# Action item A:
Check these statements against the profile of Kentaro Toyama and give yes or no for each, quoting the words that decide it: (i) Toyama earned his Ph.D. at Harvard; (ii) his first job in the ICT4D sector involved founding a lab in India; (iii) the research group he created investigated using technology to alleviate poverty.
# Action item B:
According to the profile of Kentaro Toyama, in which school of the University of California, Berkeley is he currently working? Reply in a few words.

# Extract to read:
- - - - - - -
Author Archives: hmfraser

About hmfraser

Student of Environmental Studies and International Development

ICT4D Professional Profile: Kentaro Toyama

You might remember him as the ICT4D Jester, but Kentaro Toyama is much more than a blogger. He is a development studies researcher currently working in the School of Information at the University of California, Berkeley [1]. He received a Ph.D. in Computer Science at Yale and an A.B. in Physics from Harvard [2]. From there he started working from Microsoft as a computer scientist doing research, computer vision and image processing [3]. From there he entered his first job in the ICT4D sector by founding a lab in India, where Microsoft was attempting to tap into people in India with science and engineering talent [4].  In addition to running this lab, he created an ICT4D research group, which was investigating ways to use technology to alleviate poverty [3].
- - - - - - -
# Information provided:
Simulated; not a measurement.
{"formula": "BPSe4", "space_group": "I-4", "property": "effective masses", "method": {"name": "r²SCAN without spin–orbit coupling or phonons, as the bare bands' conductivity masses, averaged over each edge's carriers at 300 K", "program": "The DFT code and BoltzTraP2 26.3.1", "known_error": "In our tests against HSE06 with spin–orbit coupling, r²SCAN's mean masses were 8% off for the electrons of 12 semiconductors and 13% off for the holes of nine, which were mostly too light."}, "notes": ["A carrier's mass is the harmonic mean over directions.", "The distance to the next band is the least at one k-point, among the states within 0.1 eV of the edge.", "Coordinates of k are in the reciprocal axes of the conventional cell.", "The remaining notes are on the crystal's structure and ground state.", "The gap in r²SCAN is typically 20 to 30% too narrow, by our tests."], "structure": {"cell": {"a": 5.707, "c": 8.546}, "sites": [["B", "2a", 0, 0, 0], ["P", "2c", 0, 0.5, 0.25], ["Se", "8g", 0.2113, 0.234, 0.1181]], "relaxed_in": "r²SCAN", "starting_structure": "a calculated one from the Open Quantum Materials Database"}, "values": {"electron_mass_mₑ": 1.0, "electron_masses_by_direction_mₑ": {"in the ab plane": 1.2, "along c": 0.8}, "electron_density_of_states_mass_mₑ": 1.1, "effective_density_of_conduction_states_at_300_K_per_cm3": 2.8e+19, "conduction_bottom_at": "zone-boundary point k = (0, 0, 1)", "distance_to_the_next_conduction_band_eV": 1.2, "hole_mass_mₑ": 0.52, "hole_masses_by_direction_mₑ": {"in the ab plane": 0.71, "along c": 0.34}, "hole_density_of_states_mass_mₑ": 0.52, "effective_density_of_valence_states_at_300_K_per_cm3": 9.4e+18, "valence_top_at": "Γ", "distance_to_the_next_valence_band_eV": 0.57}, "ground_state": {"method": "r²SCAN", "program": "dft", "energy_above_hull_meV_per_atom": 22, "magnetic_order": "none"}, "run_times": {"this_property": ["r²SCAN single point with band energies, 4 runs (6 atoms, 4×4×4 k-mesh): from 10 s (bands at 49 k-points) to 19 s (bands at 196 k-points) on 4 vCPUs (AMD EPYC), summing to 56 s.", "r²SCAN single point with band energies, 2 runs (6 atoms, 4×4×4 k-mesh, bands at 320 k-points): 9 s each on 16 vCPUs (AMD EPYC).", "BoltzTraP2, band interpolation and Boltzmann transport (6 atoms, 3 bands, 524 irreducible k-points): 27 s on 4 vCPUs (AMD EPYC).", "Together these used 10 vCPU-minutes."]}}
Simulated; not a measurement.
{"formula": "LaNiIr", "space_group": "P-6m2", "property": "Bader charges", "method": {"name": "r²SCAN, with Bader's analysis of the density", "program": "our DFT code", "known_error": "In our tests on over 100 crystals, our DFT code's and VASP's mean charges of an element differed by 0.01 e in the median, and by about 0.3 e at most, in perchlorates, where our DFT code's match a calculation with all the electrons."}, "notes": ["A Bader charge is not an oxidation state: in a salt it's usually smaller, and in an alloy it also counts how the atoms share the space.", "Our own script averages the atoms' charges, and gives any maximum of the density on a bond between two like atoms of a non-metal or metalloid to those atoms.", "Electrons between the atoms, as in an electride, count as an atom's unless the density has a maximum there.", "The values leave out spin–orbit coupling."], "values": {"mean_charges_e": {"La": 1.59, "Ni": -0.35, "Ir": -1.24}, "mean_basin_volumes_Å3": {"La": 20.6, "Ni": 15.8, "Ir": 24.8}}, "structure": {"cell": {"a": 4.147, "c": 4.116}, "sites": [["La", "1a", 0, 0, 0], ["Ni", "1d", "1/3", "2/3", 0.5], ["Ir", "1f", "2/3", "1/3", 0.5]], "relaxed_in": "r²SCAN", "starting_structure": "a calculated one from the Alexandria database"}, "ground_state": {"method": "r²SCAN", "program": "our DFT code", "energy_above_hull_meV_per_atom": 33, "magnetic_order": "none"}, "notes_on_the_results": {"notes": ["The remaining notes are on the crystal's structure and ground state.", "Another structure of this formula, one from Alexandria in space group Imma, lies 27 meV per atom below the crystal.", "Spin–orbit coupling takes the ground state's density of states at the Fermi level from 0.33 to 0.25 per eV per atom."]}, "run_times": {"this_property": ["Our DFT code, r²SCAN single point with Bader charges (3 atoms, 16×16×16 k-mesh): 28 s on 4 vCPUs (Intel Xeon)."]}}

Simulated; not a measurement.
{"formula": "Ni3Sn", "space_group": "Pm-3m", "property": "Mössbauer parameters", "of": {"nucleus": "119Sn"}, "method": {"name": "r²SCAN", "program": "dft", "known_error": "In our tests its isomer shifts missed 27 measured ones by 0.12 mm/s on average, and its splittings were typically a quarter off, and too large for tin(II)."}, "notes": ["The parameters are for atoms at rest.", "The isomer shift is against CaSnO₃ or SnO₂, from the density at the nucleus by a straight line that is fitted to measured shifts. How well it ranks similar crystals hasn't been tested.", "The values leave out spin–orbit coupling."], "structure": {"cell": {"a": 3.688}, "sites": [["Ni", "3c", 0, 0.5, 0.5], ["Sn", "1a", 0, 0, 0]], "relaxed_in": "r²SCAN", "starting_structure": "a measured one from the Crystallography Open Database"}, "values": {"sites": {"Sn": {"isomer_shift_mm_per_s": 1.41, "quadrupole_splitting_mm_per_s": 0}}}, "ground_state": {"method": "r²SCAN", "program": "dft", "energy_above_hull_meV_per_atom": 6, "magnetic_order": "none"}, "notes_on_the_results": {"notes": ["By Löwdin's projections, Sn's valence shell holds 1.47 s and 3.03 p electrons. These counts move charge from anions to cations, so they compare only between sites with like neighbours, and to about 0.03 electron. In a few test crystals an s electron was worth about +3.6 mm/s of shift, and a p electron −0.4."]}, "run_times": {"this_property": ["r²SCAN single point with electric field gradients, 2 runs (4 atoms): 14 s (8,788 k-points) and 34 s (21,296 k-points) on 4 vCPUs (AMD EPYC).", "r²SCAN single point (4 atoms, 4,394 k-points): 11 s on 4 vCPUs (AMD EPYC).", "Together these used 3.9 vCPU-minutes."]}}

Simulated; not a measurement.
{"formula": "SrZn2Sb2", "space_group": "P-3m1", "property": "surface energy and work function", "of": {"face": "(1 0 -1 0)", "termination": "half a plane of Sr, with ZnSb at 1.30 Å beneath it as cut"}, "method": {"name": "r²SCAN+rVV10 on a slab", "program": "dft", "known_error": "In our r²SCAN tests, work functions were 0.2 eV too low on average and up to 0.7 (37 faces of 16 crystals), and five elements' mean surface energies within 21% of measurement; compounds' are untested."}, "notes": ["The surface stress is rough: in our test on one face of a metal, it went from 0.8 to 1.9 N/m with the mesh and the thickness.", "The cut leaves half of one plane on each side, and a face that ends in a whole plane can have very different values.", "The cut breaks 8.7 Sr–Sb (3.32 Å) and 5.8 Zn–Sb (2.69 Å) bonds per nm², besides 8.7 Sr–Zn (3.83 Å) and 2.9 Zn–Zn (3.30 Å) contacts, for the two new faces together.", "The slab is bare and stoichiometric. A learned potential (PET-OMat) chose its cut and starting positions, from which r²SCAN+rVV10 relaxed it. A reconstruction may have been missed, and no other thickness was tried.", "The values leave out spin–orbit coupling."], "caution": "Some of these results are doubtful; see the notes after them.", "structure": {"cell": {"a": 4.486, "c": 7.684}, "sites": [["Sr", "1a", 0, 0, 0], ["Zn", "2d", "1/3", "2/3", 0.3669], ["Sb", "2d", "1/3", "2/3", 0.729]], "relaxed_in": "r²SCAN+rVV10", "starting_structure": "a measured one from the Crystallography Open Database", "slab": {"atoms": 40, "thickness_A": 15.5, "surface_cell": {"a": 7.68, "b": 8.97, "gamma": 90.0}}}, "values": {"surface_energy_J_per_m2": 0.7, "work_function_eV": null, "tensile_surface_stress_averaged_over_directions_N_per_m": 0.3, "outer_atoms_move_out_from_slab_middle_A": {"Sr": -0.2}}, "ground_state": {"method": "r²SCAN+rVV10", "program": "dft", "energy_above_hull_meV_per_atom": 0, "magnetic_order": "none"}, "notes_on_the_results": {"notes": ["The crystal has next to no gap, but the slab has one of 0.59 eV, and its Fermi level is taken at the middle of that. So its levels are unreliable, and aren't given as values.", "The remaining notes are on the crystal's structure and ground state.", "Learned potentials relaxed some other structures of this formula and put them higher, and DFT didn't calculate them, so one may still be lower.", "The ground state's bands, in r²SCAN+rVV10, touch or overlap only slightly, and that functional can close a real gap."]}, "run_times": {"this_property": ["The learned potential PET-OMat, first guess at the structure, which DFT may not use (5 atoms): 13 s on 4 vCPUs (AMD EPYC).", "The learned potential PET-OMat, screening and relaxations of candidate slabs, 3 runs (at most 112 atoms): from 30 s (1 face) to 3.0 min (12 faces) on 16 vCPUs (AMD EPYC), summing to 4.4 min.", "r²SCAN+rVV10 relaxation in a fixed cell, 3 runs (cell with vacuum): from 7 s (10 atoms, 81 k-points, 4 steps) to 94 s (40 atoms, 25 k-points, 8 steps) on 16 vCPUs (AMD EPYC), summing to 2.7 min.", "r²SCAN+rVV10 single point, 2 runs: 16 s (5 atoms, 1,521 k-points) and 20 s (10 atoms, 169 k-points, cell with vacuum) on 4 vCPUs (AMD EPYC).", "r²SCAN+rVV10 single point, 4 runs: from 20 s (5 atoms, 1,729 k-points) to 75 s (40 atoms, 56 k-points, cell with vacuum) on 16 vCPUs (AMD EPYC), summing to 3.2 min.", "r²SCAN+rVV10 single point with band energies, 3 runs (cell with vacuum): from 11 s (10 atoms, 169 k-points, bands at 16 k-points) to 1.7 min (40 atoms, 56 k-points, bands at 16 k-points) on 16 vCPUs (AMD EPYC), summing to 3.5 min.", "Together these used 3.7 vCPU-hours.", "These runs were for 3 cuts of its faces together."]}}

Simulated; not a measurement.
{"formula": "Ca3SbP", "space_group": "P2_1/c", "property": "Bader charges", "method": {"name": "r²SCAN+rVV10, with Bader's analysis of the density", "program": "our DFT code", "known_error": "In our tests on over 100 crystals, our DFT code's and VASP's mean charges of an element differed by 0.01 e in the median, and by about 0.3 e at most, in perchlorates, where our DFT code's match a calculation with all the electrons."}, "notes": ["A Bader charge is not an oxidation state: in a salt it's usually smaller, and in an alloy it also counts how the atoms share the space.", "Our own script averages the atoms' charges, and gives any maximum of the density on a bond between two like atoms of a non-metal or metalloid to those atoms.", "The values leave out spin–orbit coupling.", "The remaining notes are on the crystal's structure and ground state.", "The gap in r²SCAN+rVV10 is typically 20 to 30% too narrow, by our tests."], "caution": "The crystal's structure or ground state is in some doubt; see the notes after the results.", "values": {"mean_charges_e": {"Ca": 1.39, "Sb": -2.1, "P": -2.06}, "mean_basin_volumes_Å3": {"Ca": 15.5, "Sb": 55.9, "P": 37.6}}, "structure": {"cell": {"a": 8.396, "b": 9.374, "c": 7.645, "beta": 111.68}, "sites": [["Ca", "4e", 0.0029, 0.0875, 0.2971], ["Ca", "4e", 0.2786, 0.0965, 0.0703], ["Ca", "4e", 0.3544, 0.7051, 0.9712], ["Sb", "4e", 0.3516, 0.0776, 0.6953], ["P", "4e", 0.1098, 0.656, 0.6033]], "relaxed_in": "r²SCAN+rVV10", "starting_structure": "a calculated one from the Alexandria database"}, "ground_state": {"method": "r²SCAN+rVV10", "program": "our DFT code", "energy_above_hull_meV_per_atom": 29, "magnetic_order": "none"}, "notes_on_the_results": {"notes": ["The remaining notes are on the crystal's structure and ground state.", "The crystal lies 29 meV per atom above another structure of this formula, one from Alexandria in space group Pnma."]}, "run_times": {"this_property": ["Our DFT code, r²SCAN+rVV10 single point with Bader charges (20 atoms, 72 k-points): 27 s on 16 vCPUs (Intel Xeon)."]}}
- - - - - - -
# Problem solution A:
(i) No: "He received a Ph.D. in Computer Science at Yale"
(ii) Yes: "he entered his first job in the ICT4D sector by founding a lab in India"
(iii) Yes: "he created an ICT4D research group, which was investigating ways to use technology to alleviate poverty"

# Problem solution B:
The School of Information